His approach is no accident. Higgins knows that good writing can be found anywhere and is not the preserve of the privileged or the best educated. But importantly too in terms of writing (and poetry in particular) he is committed to high standards. ‘Political poetry’ with little poetry in it, as well as doggerel in general, are two of his bête noires.

His poetry should be treasured on the left (but it isn’t of course) in particular because we have so few poets who cherish the streets we wander along. Dave Lordan or Diarmuid O’ Dalaigh in Cork might appear to fit that role too, but their concerns in the main are with the world outside the left. Higgins in contrast often looks in at where we are and there is much that is valuable and sobering in what he sees.

His poetry I recommend highly but his essays, collected here by Salmon Poetry, are much more of a mixed bag. One problem to be pointed out at the outset is that a fair number of his reviews (mostly attributed to The Galway Advertiser) are simply too short to be of much value. I am all for brevity but with many of these, interesting points are raised only to be left hanging in their entirety at conclusion of said review. A case in point being that of Lorna Siggins’ Once Upon A Time In The West which is strangely equivocal. As I said, it would be interesting to know more about Kevin Higgins thinks about the significant yet tragically defeated protest centred on the Corrib gas fields.

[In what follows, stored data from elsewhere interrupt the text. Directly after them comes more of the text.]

Ru 7.031 -3.197 13.391
Ru 1.622 1.066 13.395
Ru 4.328 1.066 13.398
Ru 7.031 1.066 13.389
Ru 9.733 1.066 13.394
Ru 4.327 5.329 13.39
Ru 7.031 5.328 13.391
Ru 4.327 -5.328 14.964
Ru 7.031 -5.328 14.966
Ru 1.622 -1.066 14.966
Ru 4.327 -1.066 14.964
Ru 7.031 -1.066 14.963
Ru 9.735 -1.066 14.964
Ru 4.327 3.198 14.964
Ru 7.031 3.197 14.963
Ru 5.679 -7.46 15.747
Ru 2.975 -3.198 15.745
Ru 5.679 -3.197 15.746
Ru 8.384 -3.196 15.745
Ru 2.974 1.066 15.747
Ru 5.679 1.066 15.748
Ru 8.383 1.066 15.746
Ru 5.679 5.328 15.746
Ru 5.679 -5.328 17.299
Ru 2.975 -1.066 17.298
Ru 5.679 -1.066 17.299
Ru 8.383 -1.066 17.298
Ru 2.975 3.197 17.298
Ru 5.679 3.197 17.299
Ru 8.383 3.197 17.298
Ru 5.679 7.459 17.299
Ru 4.327 -3.197 18.08
Ru 7.031 -3.197 18.079
Ru 1.622 1.066 18.08
Ru 4.328 1.066 18.082
Ru 7.031 1.066 18.077
Ru 9.734 1.066 18.081
Ru 4.327 5.328 18.08
Ru 7.031 5.328 18.079
Ru 4.327 -5.328 19.646
Ru 7.031 -5.328 19.645
Ru 1.623 -1.066 19.645
Ru 4.326 -1.066 19.646
Ru 7.031 -1.065 19.645
Ru 9.736 -1.066 19.646
Ru 4.326 3.198 19.646
Ru 7.031 3.196 19.645
Ru 5.679 -7.46 20.417
Ru 2.975 -3.197 20.419
Ru 5.679 -3.197 20.419
Ru 8.383 -3.197 20.419
Ru 2.975 1.066 20.418
Ru 5.677 1.066 20.422
Ru 8.386 1.066 20.422
Ru 5.679 5.329 20.419

A guest at one site (Ru143W), relaxed in r2SCAN with the slip held:
144
Lattice="5.4086 -8.5252 0 5.4086 8.5252 0 0.2704 0 21.2724" pbc="T T T"
Ru 5.393 -5.328 0.705
Ru 2.704 -1.053 0.715
Ru 5.409 -1.066 0.704
Ru 8.113 -1.078 0.715
W 2.704 3.197 0.715
Ru 5.425 3.197 0.705
Ru 8.113 3.197 0.718
Ru 5.409 7.46 0.704
Ru 4.057 -3.193 1.498
Ru 6.752 -3.191 1.503
Ru 1.344 1.06 1.503
Ru 4.065 1.06 1.503
Ru 6.761 1.062 1.498
Ru 9.465 1.062 1.498
Ru 4.065 5.334 1.503
Ru 6.761 5.332 1.498
Ru 4.057 -5.328 3.054
Ru 6.761 -5.328 3.067
Ru 1.356 -1.07 3.057
Ru 4.052 -1.071 3.057
Ru 6.765 -1.061 3.057
Ru 9.461 -1.061 3.057
Ru 4.056 3.197 3.067
Ru 6.76 3.197 3.054
Ru 5.409 -7.461 3.839
Ru 2.704 -3.197 3.831
Ru 5.409 -3.195 3.839
Ru 8.113 -3.198 3.833
Ru 2.704 1.067 3.833
Ru 5.408 1.064 3.839
Ru 8.113 1.065 3.831
Ru 5.408 5.33 3.839
Ru 5.404 -5.328 5.414
Ru 2.704 -1.065 5.407
Ru 5.409 -1.066 5.411
Ru 8.113 -1.066 5.407
Ru 2.704 3.197 5.407
Ru 5.413 3.197 5.415
Ru 8.113 3.197 5.408
Ru 5.409 7.46 5.411
Ru 4.055 -3.195 6.206
Ru 6.76 -3.198 6.205
Ru 1.351 1.067 6.205
Ru 4.058 1.067 6.205
Ru 6.762 1.064 6.206

Relaxed structures from a DFT study of Co substituting for Si at the coincidence interface of B20 CoSi(001) with TiN(001)

They can include metastable forms and reference structures, such as a clean host or a free molecule. Learned potentials proposed many of the starting structures, and made any amorphous part.

A periodic cell (Co49N36Si47Ti36, net moment 5.9 μB), relaxed in r2SCAN with the first 34 atoms held:
168
Lattice="8.7644 0 0 0 8.7644 0 0.3739 -0.2169 22.9423" pbc="T T T"
N 5.925 0.057 19.01
N 5.936 2.935 19.006
N 8.79 2.94 19.036
N 2.962 5.871 19.044
Ti 4.413 7.338 19.049
N 2.968 0.06 19.062
N 8.785 0.053 19.064
N 2.959 2.928 19.065
Ti 4.426 4.424 19.058
Ti 1.547 7.343 19.135
Ti 1.506 1.495 19.152
Ti 1.539 4.403 19.208
Ti 7.34 4.397 19.209
N 8.827 5.878 19.2
Ti 7.326 7.345 19.234
Ti 4.462 1.491 19.299
N 5.85 5.879 19.279
Ti 7.349 1.504 19.689
Co 0.425 5.918 21.166
Co 5.097 5.923 21.295
Si 8.553 8.206 21.546
Co 5.052 1.561 21.612
Si 8.507 3.62 21.563
Si 4.158 3.701 21.565
Si 4.182 8.142 21.558
Co 0.649 1.554 21.657
Si 2.824 1.479 22.137
Si 2.768 5.881 22.097
Si 7.205 1.49 22.332
Co 1.906 3.776 22.336
Si 7.161 5.866 22.259
Co 1.953 8.06 22.337
Co 6.333 3.729 22.407
Co 6.362 8.09 22.392
Co 3.72 3.012 0.74
Si 0.225 5.249 0.724
Si 4.599 5.248 0.719
Co 3.738 7.352 0.68
Co 8.145 7.355 0.68
Si 0.267 0.839 0.783
Si 4.619 0.838 0.778
Co 8.125 3.029 0.786
Si 1.606 7.405 1.535
Co 2.487 0.782 1.625
Co 6.877 0.79 1.633
Si 1.593 3.041 1.55
Si 5.969 3.046 1.585
Co 2.471 5.184 1.598
Co 6.858 5.192 1.616
Si 5.99 7.417 1.557
Co 0.285 1.716 2.911
Co 4.662 1.714 2.909
Co 0.278 6.104 2.895
Co 4.656 6.102 2.888
Si 3.784 3.869 2.952
Si 8.178 3.876 2.967
Si 3.791 8.234 2.952
Si 8.182 8.234 2.951
Si 2.426 1.668 3.764
Si 6.807 1.669 3.772
Co 1.556 3.918 3.818
Co 5.927 3.918 3.818
Si 2.423 6.054 3.76
Si 6.801 6.055 3.764
Co 1.555 8.281 3.813
Co 5.938 8.287 3.811
Si 0.23 0.841 5.136
Si 4.613 0.841 5.145
Co 3.745 2.994 5.097
Co 8.122 2.993 5.092
Si 0.238 5.24 5.148
Si 4.607 5.238 5.148
Co 3.748 7.372 5.105
Co 8.123 7.371 5.101
Si 1.604 3.043 5.942
Si 5.983 3.042 5.946
Co 2.475 0.789 6.002
Co 6.848 0.784 6.023
Co 2.471 5.204 6.026
Co 6.848 5.188 6.02
Si 1.609 7.418 5.973
Si 5.983 7.423 5.961
Co 0.304 1.707 7.268
Co 4.709 1.722 7.285
Si 3.79 3.891 7.334
Si 8.186 3.867 7.319
Co 0.286 6.112 7.305
Co 4.699 6.121 7.31
Si 3.788 8.242 7.384
Si 8.194 8.244 7.355
Si 2.439 1.645 8.107
Co 1.536 3.904 8.139
Si 6.847 1.646 8.158
Co 5.933 3.949 8.176
Si 6.822 6.034 8.19
Co 1.556 8.267 8.203
Co 5.937 8.312 8.242
Si 2.392 6.07 8.255
Co 3.76 2.948 9.401
Co 8.164 2.958 9.411
Co 3.784 7.348 9.503
Co 8.086 7.345 9.478
Si 0.296 5.286 9.644
Si 0.277 0.749 9.667
Si 4.661 0.802 9.758
Si 4.653 5.215 9.751
Si 1.557 2.903 10.161
Si 5.917 2.935 10.15
Co 2.495 0.8 10.261
Co 2.49 5.021 10.32
Si 6 7.36 10.367
Co 6.899 0.864 10.513
Co 6.91 4.991 10.532
Co 1.522 7.358 10.681
Ti 2.979 2.949 12.32
Ti 8.825 5.884 12.335
Ti 8.803 0.015 12.525
Ti 2.997 0.039 12.629
N 7.34 1.458 12.558
N 7.347 4.455 12.586
Ti 2.989 5.872 12.564
Ti 5.871 -0.014 12.686
Ti 5.887 2.956 12.715
Ti 8.821 2.961 12.66
Ti 5.881 5.914 12.692
N 1.508 7.325 12.678
N 1.497 1.5 12.75
N 4.43 1.501 12.758
N 1.481 4.429 12.757
N 4.423 4.407 12.786
N 4.391 7.331 12.781
N 7.412 7.314 12.835
N 2.958 0.034 14.785
N 5.9 0.034 14.802
N 8.822 0.035 14.769
Ti 1.514 1.512 14.786
Ti 4.412 1.509 14.81
Ti 7.368 1.479 14.753
N 2.96 2.954 14.816
N 5.897 2.956 14.797
N 8.808 2.955 14.775
Ti 1.505 4.408 14.782
Ti 4.406 4.404 14.843
Ti 7.372 4.434 14.808
N 2.958 5.874 14.798
N 5.896 5.87 14.835
Ti 1.494 7.327 14.823
Ti 7.378 7.326 14.832
N 8.82 5.87 14.863
Ti 4.433 7.337 14.856
N 7.363 1.493 16.898
Ti 2.976 0.042 16.97
Ti 8.783 0.041 17.019
Ti 5.916 0.066 16.98
N 1.499 1.49 16.988
N 4.436 1.497 16.99
Ti 5.912 2.926 16.962
Ti 8.792 2.946 16.973
Ti 2.977 2.953 17.011
N 1.5 4.411 17.036
N 4.434 4.409 16.983
N 7.355 4.418 17.011
Ti 2.947 5.866 16.971
Ti 5.899 5.874 16.988
N 1.498 7.344 17.011
N 4.434 7.339 16.982
N 7.357 7.332 17.044
Ti 8.817 5.873 17.064

A periodic cell (Co49N36Si47Ti36, net moment 6.5 μB), relaxed in r2SCAN with the first 34 atoms held:
168
Lattice="8.7644 0 0 0 8.7644 0 0.3739 -0.2169 22.9423" pbc="T T T"
N 5.925 0.057 19.01
N 5.936 2.935 19.006
N 8.79 2.94 19.036
N 2.962 5.871 19.044
Ti 4.413 7.338 19.049
N 2.968 0.06 19.062
N 8.785 0.053 19.064
N 2.959 2.928 19.065
Ti 4.426 4.424 19.058
Ti 1.547 7.343 19.135
Ti 1.506 1.495 19.152
Ti 1.539 4.403 19.208
Ti 7.34 4.397 19.209
N 8.827 5.878 19.2
Ti 7.326 7.345 19.234
Ti 4.462 1.491 19.299
N 5.85 5.879 19.279
Ti 7.349 1.504 19.689
Co 0.425 5.918 21.166
Co 5.097 5.923 21.295
Si 8.553 8.206 21.546
Co 5.052 1.561 21.612
Si 8.507 3.62 21.563
Si 4.158 3.701 21.565
Si 4.182 8.142 21.558
Co 0.649 1.554 21.657
Si 2.824 1.479 22.137
Si 2.768 5.881 22.097
Si 7.205 1.49 22.332
Co 1.906 3.776 22.336
Si 7.161 5.866 22.259
Co 1.953 8.06 22.337
Co 6.333 3.729 22.407
Co 6.362 8.09 22.392
Co 3.714 3.012 0.739
Si 0.219 5.248 0.722
Si 4.593 5.248 0.715
Co 3.733 7.353 0.681
Co 8.139 7.356 0.68
Si 0.261 0.839 0.781
Si 4.614 0.838 0.776
Co 8.119 3.03 0.785
Si 1.586 3.04 1.549
Si 1.6 7.404 1.533
Co 2.48 0.782 1.621
Co 6.87 0.79 1.632
Si 5.961 3.046 1.584
Co 2.466 5.184 1.594
Co 6.85 5.191 1.614
Si 5.983 7.417 1.557
Co 0.273 1.716 2.909
Co 4.653 1.713 2.905
Si 3.776 3.869 2.949
Co 0.266 6.103 2.892
Co 4.649 6.102 2.886
Si 3.784 8.235 2.949
Si 8.17 8.232 2.949
Si 8.166 3.876 2.965
Si 2.413 1.667 3.758
Si 6.794 1.669 3.772
Co 1.543 3.919 3.812
Co 5.917 3.918 3.819
Si 2.413 6.054 3.751
Si 6.788 6.053 3.766
Co 1.542 8.281 3.806
Co 5.929 8.286 3.813
Si 0.209 0.834 5.13
Si 4.604 0.845 5.142
Co 3.729 2.988 5.089
Co 8.102 2.997 5.092
Si 0.216 5.239 5.146
Si 4.601 5.238 5.147
Co 3.734 7.376 5.097
Co 8.103 7.364 5.101
Si 1.588 3.038 5.931
Co 2.45 0.786 6.001
Co 6.837 0.781 6.02
Si 5.966 3.046 5.955
Co 2.458 5.193 5.996
Co 6.831 5.208 6.041
Si 1.582 7.412 5.955
Si 5.97 7.425 5.974
Co 0.286 1.709 7.251
Co 4.677 1.715 7.278
Si 3.777 3.874 7.333
Si 8.152 3.875 7.309
Co 0.245 6.121 7.316
Co 4.684 6.122 7.31
Si 8.138 8.226 7.377
Si 3.788 8.259 7.353
Si 2.425 1.644 8.123
Co 1.525 3.89 8.122
Si 2.393 6.034 8.145
Si 6.792 1.641 8.156
Co 5.91 3.959 8.171
Co 1.503 8.287 8.171
Si 6.763 6.074 8.318
Co 5.92 8.289 8.29
Co 3.717 2.948 9.425
Co 8.124 2.964 9.373
Co 3.675 7.34 9.418
Si 0.235 0.849 9.606
Si 0.227 5.167 9.575
Co 8.174 7.359 9.602
Si 4.646 0.736 9.829
Si 4.66 5.273 9.778
Si 5.855 2.933 10.137
Si 1.528 2.942 10.189
Co 2.428 0.755 10.284
Co 2.424 5.137 10.281
Si 1.634 7.356 10.438
Co 6.889 0.931 10.518
Co 6.912 4.925 10.547
Co 5.903 7.301 10.562
Ti 8.834 0.014 12.24
Ti 8.841 5.887 12.163
Ti 2.963 2.944 12.282
Ti 3.005 0.051 12.615
N 7.365 1.455 12.551
N 7.372 4.458 12.583
Ti 2.998 5.852 12.584
Ti 5.892 0.03 12.713
Ti 5.888 2.951 12.707
Ti 8.829 2.963 12.658
Ti 5.892 5.856 12.74
N 1.519 7.323 12.671
N 4.459 7.335 12.672
N 1.482 1.49 12.775
N 4.432 1.507 12.753
N 1.475 4.442 12.781
N 4.422 4.398 12.773
N 7.421 7.32 12.782
N 2.969 0.029 14.78
N 5.909 0.033 14.792
N 8.827 0.03 14.814
Ti 1.508 1.493 14.774
Ti 4.414 1.509 14.809
Ti 7.388 1.469 14.762
N 2.959 2.951 14.826
N 5.908 2.952 14.794
N 8.815 2.954 14.779
Ti 1.507 4.413 14.772
Ti 4.407 4.398 14.85
Ti 7.383 4.434 14.827
N 2.966 5.878 14.788
N 5.906 5.872 14.829
Ti 1.494 7.333 14.838
Ti 7.396 7.332 14.806
N 8.825 5.87 14.901
Ti 4.445 7.337 14.854
N 7.364 1.494 16.899
Ti 2.977 0.044 16.963
Ti 8.787 0.038 17.029
Ti 5.919 0.06 16.964
N 1.502 1.49 16.994
N 4.438 1.496 16.989
Ti 5.912 2.925 16.96
Ti 8.795 2.943 16.98
Ti 2.978 2.95 17.011
N 1.503 4.411 17.043
N 4.438 4.407 16.984
N 7.357 4.417 17.015
Ti 2.952 5.867 16.961
Ti 5.904 5.877 16.956
N 1.501 7.343 17.02
N 4.435 7.34 16.976
N 7.361 7.331 17.046
Ti 8.817 5.875 17.064

A periodic cell (Co49N36Si47Ti36, net moment 4.8 μB), relaxed in r2SCAN with the first 34 atoms held:
168
Lattice="8.7644 0 0 0 8.7644 0 0.3739 -0.2169 22.9423" pbc="T T T"
N 5.925 0.057 19.01
N 5.936 2.935 19.006
N 8.79 2.94 19.036
N 2.962 5.871 19.044
Ti 4.413 7.338 19.049
N 2.968 0.06 19.062
N 8.785 0.053 19.064
N 2.959 2.928 19.065
Ti 4.426 4.424 19.058
Ti 1.547 7.343 19.135
Ti 1.506 1.495 19.152
Ti 1.539 4.403 19.208
Ti 7.34 4.397 19.209
N 8.827 5.878 19.2
Ti 7.326 7.345 19.234
Ti 4.462 1.491 19.299
N 5.85 5.879 19.279
Ti 7.349 1.504 19.689
Co 0.425 5.918 21.166
Co 5.097 5.923 21.295
Si 8.553 8.206 21.546
Co 5.052 1.561 21.612
Si 8.507 3.62 21.563
Si 4.158 3.701 21.565
Si 4.182 8.142 21.558
Co 0.649 1.554 21.657
Si 2.824 1.479 22.137
Si 2.768 5.881 22.097
Si 7.205 1.49 22.332
Co 1.906 3.776 22.336
Si 7.161 5.866 22.259
Co 1.953 8.06 22.337
Co 6.333 3.729 22.407
Co 6.362 8.09 22.392
Co 3.707 3.028 0.743
Si 0.216 5.263 0.724
Si 4.591 5.264 0.717
Co 3.726 7.369 0.687
Co 8.133 7.371 0.687
Si 0.257 0.854 0.787
Si 4.61 0.853 0.781
Co 8.114 3.045 0.789
Si 1.593 7.433 1.542
Co 2.473 0.81 1.63
Co 6.863 0.817 1.638
Si 1.581 3.066 1.558
Si 5.956 3.071 1.591
Co 2.458 5.211 1.6
Co 6.845 5.217 1.619
Si 5.978 7.443 1.564
Co 0.265 1.753 2.917
Co 4.638 1.752 2.912
Co 0.256 6.142 2.896
Co 4.635 6.141 2.888
Si 3.765 3.908 2.955
Si 8.158 3.912 2.972
Si 3.774 8.273 2.961
Si 8.163 8.274 2.96
Si 2.404 1.714 3.775
Si 6.78 1.716 3.779
Co 1.53 3.968 3.827
Co 5.904 3.968 3.821
Si 2.403 6.106 3.761
Si 6.78 6.106 3.771
Co 1.533 8.335 3.82
Co 5.913 8.336 3.82
Co 8.088 3.045 5.102
Co 3.71 3.052 5.101
Co 3.713 7.44 5.12
Co 8.097 7.439 5.115
Si 0.205 0.899 5.157
Si 4.581 0.904 5.16
Si 0.207 5.303 5.152
Si 4.585 5.303 5.153
Co 2.438 0.866 6.037
Co 6.812 0.858 6.037
Si 1.579 3.101 5.956
Si 5.944 3.117 5.96
Co 2.447 5.277 6.011
Co 6.814 5.279 6.017
Si 1.578 7.502 5.989
Si 5.952 7.496 5.98
Co 0.266 1.785 7.291
Co 4.646 1.803 7.286
Si 8.126 3.944 7.3
Co 0.237 6.198 7.311
Co 4.641 6.21 7.317
Si 3.739 3.947 7.351
Si 8.14 8.314 7.385
Si 3.783 8.367 7.421
Co 1.492 4.008 8.109
Si 2.433 1.689 8.241
Si 6.747 1.714 8.17
Co 5.877 4.04 8.162
Si 6.77 6.141 8.216
Si 2.388 6.156 8.168
Co 1.511 8.384 8.255
Co 5.917 8.379 8.259
Co 8.048 3.074 9.382
Co 3.589 3.118 9.481
Co 3.715 7.444 9.502
Si 8.899 0.935 9.561
Si 0.169 5.281 9.551
Co 8.08 7.447 9.582
Si 4.571 5.314 9.742
Si 5.774 2.989 10.095
Si 1.422 3.124 10.167
Co 2.357 5.243 10.287
Si 1.59 7.415 10.422
Si 5.889 7.514 10.37
Co 6.811 5.073 10.465
Co 2.09 0.926 10.587
Co 6.935 0.956 10.579
Co 4.539 0.978 10.681
Ti 8.852 5.855 12.166
Ti 2.986 2.955 12.287
Ti 8.826 -0.034 12.374
N 1.55 1.422 12.57
N 7.362 1.413 12.555
Ti 8.823 2.926 12.604
N 7.383 4.425 12.555
Ti 2.997 5.826 12.626
Ti 5.908 -0.075 12.722
Ti 3.02 -0.047 12.678
N 4.439 1.45 12.701
Ti 5.902 2.919 12.677
Ti 5.908 5.877 12.684
N 1.514 7.272 12.739
N 1.486 4.406 12.778
N 4.429 4.369 12.761
N 4.414 7.262 12.806
N 7.444 7.264 12.837
Ti 7.39 1.45 14.729
N 8.824 2.918 14.749
N 2.973 0.004 14.789
N 5.915 0.002 14.815
N 8.837 0.009 14.768
Ti 1.518 1.471 14.766
Ti 4.425 1.475 14.781
N 2.967 2.917 14.792
N 5.915 2.927 14.769
Ti 1.501 4.371 14.769
Ti 4.419 4.363 14.837
Ti 7.391 4.398 14.801
N 2.968 5.838 14.813
N 5.914 5.834 14.832
Ti 7.399 7.295 14.823
N 8.83 5.837 14.912
Ti 1.497 7.296 14.855
Ti 4.452 7.299 14.863
N 7.369 1.479 16.882
Ti 2.983 0.03 16.956
Ti 8.787 0.025 17.023
Ti 5.923 0.051 16.975
N 1.505 1.476 16.956
N 4.441 1.484 16.968
Ti 2.982 2.939 17
Ti 5.917 2.91 16.955
Ti 8.796 2.929 16.972
N 1.505 4.393 17.041
N 4.441 4.39 16.979
N 7.36 4.401 17.012
Ti 2.953 5.847 16.969
Ti 5.906 5.855 16.988
N 1.503 7.332 17.027
N 4.442 7.324 16.984
N 7.363 7.317 17.05
Ti 8.82 5.856 17.064

A periodic cell (Co48N36Si48Ti36), relaxed in r2SCAN with the first 34 atoms held:
168
Lattice="8.7644 0 0 0 8.7644 0 0.3739 -0.2169 22.9423" pbc="T T T"
N 5.925 0.057 19.01
N 5.936 2.935 19.006
N 8.79 2.94 19.036
N 2.962 5.871 19.044
Ti 4.413 7.338 19.049
N 2.968 0.06 19.062
N 8.785 0.053 19.064
N 2.959 2.928 19.065
Ti 4.426 4.424 19.058
Ti 1.547 7.343 19.135
Ti 1.506 1.495 19.152
Ti 1.539 4.403 19.208
Ti 7.34 4.397 19.209
N 8.827 5.878 19.2
Ti 7.326 7.345 19.234
Ti 4.462 1.491 19.299
N 5.85 5.879 19.279
Ti 7.349 1.504 19.689
Co 0.425 5.918 21.166
Co 5.097 5.923 21.295
Si 8.553 8.206 21.546
Co 5.052 1.561 21.612
Si 8.507 3.62 21.563
Si 4.158 3.701 21.565
Si 4.182 8.142 21.558
Co 0.649 1.554 21.657
Si 2.824 1.479 22.137
Si 2.768 5.881 22.097
Si 7.205 1.49 22.332
Co 1.906 3.776 22.336
Si 7.161 5.866 22.259
Co 1.953 8.06 22.337
Co 6.333 3.729 22.407
Co 6.362 8.09 22.392
Co 3.716 3.017 0.739
Si 0.221 5.255 0.726
Si 4.595 5.256 0.712
Co 3.738 7.358 0.683
Co 8.141 7.361 0.682
Si 0.261 0.845 0.788
Si 4.613 0.844 0.783
Co 8.126 3.036 0.786
Si 1.587 3.052 1.549
Si 1.603 7.42 1.534
Co 2.474 0.806 1.627
Co 6.864 0.808 1.635
Si 5.963 3.06 1.581
Co 2.463 5.201 1.598
Co 6.848 5.21 1.621
Si 5.984 7.43 1.558
Co 0.267 1.736 2.916
Co 4.646 1.736 2.91
Si 3.771 3.889 2.949
Co 0.263 6.127 2.895
Co 4.641 6.123 2.886
Si 3.777 8.256 2.947
Si 8.161 3.896 2.965
Si 8.165 8.256 2.951
Si 2.407 1.693 3.763
Si 6.784 1.693 3.773
Co 1.534 3.943 3.814
Co 5.908 3.944 3.819
Si 2.405 6.082 3.751
Si 6.782 6.084 3.764
Co 1.536 8.313 3.812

When Kevin does have space to elaborate, he is invariably interesting and informative. He is good at explaining and is always interesting and clear when writing about literature and poetry. This is a real asset and rarer than you might imagine. Not surprisingly his way with words is one of his strongest suits. Generally he is even handed (see his review of Michael D’s last collection of poems) but he can be ruthless too, as with his hilarious review of Ruairí Quinn’s Straight Left – A Journey Into Politics. Such an opus was bound to provoke Kevin Higgin’s ire and it sure does. Among many fitting observations about the Labour Party’s ultimate clown is the comment that Quinn “as a writer is dull beyond belief”.

Since this collection has been reviewed elsewhere by general left commentators I will focus for the remainder on what anarchists and libertarian socialists might find interesting. On the positive side Kevin is one of the few socialists who is prepared to face up to the authoritarianism (some call it the Leninist or Stalinist mindset) that is, even now, a significant feature of the serious left, both here and abroad. This is big plus for me.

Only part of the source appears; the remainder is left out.